*Supplied passage*:
[Start of Attachment]
Wireless standards continue to evolve: adaptive modulation and coding, space-time coding and beam forming are, for example, designed to help satisfy the need for higher data rates. The events of 9/11 demonstrated the compelling need for communications systems interoperability and compatibility.
It’s no surprise, then, that software defines radio is capturing so much attention. Because traditional radio implementations are hardwired, they lack flexibility and ease of use – in effect, requiring a complete system redesign each time a new radio application challenge has to be met. Software defined radio (SDR) thus represents a complete paradigm shift: it replaces fixed, application-specific hardware with flexible, reconfigurable hardware that can be reprogrammed in order to deliver the required functionality, thus offering a degree of capability and flexibility that were previously not achievable. Software defined radio also represents a paradigm shift in that it moves radio applications from the analog domain to a domain where the majority of functions are implemented digitally.
[End of Attachment]
*Required action*:
According to the passage on software defined radio, which events demonstrated the need for communications systems interoperability and compatibility?

*Data records*:
[Start of Attachment]
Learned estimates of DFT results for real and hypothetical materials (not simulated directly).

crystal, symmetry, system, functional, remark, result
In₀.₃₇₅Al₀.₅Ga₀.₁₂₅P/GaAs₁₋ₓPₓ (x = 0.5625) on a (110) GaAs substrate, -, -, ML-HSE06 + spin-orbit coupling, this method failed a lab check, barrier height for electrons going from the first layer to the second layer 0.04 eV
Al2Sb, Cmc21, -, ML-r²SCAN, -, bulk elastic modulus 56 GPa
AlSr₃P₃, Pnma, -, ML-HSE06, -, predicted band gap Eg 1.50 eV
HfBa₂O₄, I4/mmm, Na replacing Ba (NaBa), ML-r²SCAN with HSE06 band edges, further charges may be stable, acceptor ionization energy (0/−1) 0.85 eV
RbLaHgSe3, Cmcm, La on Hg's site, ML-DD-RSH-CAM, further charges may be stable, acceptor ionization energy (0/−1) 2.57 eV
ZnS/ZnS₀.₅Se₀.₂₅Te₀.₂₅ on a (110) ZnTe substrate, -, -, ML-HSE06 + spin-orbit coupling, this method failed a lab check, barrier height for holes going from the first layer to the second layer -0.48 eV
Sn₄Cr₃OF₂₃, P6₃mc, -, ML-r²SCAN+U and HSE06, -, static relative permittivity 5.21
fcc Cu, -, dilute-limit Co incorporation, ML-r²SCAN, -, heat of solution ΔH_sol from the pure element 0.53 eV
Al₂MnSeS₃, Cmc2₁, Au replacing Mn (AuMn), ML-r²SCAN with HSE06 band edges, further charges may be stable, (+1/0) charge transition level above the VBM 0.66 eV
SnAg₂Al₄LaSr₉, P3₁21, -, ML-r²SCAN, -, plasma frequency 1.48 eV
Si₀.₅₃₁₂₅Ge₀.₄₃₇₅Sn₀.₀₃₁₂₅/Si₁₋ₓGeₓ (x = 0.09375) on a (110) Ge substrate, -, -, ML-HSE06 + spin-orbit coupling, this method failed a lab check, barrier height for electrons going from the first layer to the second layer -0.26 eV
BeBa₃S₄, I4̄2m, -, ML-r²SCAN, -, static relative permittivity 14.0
[End of Attachment]
[Start of Attachment]
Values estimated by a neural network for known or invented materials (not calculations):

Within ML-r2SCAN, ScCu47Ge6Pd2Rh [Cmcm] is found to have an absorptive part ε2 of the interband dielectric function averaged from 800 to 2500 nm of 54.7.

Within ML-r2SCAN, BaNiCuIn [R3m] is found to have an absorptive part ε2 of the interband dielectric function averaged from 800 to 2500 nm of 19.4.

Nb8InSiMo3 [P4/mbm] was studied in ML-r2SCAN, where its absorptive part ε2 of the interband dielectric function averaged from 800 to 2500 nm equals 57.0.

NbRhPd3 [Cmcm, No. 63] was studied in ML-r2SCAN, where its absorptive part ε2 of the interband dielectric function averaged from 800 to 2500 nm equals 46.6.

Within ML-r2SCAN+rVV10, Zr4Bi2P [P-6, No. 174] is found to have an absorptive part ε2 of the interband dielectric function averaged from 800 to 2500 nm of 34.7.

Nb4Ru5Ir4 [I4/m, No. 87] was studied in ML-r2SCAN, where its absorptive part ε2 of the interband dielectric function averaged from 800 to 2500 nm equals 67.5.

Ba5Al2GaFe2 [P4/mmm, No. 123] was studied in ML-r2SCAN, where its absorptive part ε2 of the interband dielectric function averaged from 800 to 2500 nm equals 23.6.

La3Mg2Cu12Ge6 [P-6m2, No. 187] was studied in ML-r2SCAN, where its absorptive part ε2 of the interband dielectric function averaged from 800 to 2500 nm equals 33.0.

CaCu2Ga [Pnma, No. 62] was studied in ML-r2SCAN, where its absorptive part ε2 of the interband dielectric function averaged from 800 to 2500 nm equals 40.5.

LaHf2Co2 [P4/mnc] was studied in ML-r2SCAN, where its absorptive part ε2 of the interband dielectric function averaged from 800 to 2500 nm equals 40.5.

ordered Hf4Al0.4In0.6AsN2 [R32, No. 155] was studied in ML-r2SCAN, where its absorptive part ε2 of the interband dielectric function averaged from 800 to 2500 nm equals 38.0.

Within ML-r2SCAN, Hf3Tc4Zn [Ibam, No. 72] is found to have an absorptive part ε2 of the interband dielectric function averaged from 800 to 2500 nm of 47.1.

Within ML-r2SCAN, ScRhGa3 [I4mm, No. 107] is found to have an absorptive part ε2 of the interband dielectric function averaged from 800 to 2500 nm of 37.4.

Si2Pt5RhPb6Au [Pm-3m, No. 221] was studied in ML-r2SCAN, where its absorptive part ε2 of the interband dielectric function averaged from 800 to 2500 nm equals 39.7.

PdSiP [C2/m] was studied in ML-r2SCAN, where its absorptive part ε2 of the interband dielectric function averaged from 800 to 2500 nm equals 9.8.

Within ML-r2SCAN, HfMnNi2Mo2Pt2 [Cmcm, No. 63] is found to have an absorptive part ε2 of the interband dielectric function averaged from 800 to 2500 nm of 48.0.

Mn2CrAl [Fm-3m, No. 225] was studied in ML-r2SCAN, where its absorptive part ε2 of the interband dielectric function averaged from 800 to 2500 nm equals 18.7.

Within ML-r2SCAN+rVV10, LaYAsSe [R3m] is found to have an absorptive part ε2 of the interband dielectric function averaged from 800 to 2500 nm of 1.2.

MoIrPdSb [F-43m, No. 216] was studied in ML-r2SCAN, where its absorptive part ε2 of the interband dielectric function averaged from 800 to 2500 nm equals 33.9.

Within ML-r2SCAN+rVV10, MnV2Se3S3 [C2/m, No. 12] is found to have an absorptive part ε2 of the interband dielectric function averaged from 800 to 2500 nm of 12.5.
[End of Attachment]
[Start of Attachment]
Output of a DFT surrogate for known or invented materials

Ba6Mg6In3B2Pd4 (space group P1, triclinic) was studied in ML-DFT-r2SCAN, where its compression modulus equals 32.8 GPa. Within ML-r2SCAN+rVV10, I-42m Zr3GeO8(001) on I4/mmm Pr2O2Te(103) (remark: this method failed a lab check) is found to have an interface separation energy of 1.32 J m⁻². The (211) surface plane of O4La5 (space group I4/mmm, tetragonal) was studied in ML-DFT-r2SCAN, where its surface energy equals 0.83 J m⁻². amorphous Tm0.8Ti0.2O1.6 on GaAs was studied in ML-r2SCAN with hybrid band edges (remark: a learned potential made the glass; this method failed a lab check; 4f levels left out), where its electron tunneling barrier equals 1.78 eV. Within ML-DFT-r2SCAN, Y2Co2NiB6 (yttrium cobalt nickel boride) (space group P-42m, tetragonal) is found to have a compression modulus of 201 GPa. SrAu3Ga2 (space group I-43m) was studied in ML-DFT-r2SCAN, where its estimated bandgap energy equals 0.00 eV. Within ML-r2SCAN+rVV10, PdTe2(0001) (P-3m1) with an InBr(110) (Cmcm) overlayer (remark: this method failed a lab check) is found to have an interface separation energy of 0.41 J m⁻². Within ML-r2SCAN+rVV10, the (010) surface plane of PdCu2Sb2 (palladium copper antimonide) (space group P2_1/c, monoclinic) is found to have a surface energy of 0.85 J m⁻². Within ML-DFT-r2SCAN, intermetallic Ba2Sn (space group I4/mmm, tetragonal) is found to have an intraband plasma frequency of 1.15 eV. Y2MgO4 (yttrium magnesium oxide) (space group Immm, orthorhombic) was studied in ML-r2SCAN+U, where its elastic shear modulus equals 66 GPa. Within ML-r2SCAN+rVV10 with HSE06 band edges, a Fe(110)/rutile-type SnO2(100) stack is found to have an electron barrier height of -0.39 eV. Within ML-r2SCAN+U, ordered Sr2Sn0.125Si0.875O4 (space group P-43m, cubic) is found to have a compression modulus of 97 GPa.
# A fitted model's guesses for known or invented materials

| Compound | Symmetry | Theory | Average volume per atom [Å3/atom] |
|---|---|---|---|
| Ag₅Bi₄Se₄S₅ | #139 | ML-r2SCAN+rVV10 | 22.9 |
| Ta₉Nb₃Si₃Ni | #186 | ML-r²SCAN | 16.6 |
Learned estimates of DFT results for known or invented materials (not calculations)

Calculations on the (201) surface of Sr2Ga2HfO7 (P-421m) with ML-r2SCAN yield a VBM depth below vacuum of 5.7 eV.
[End of Attachment]
*Task solution*:
The events of 9/11.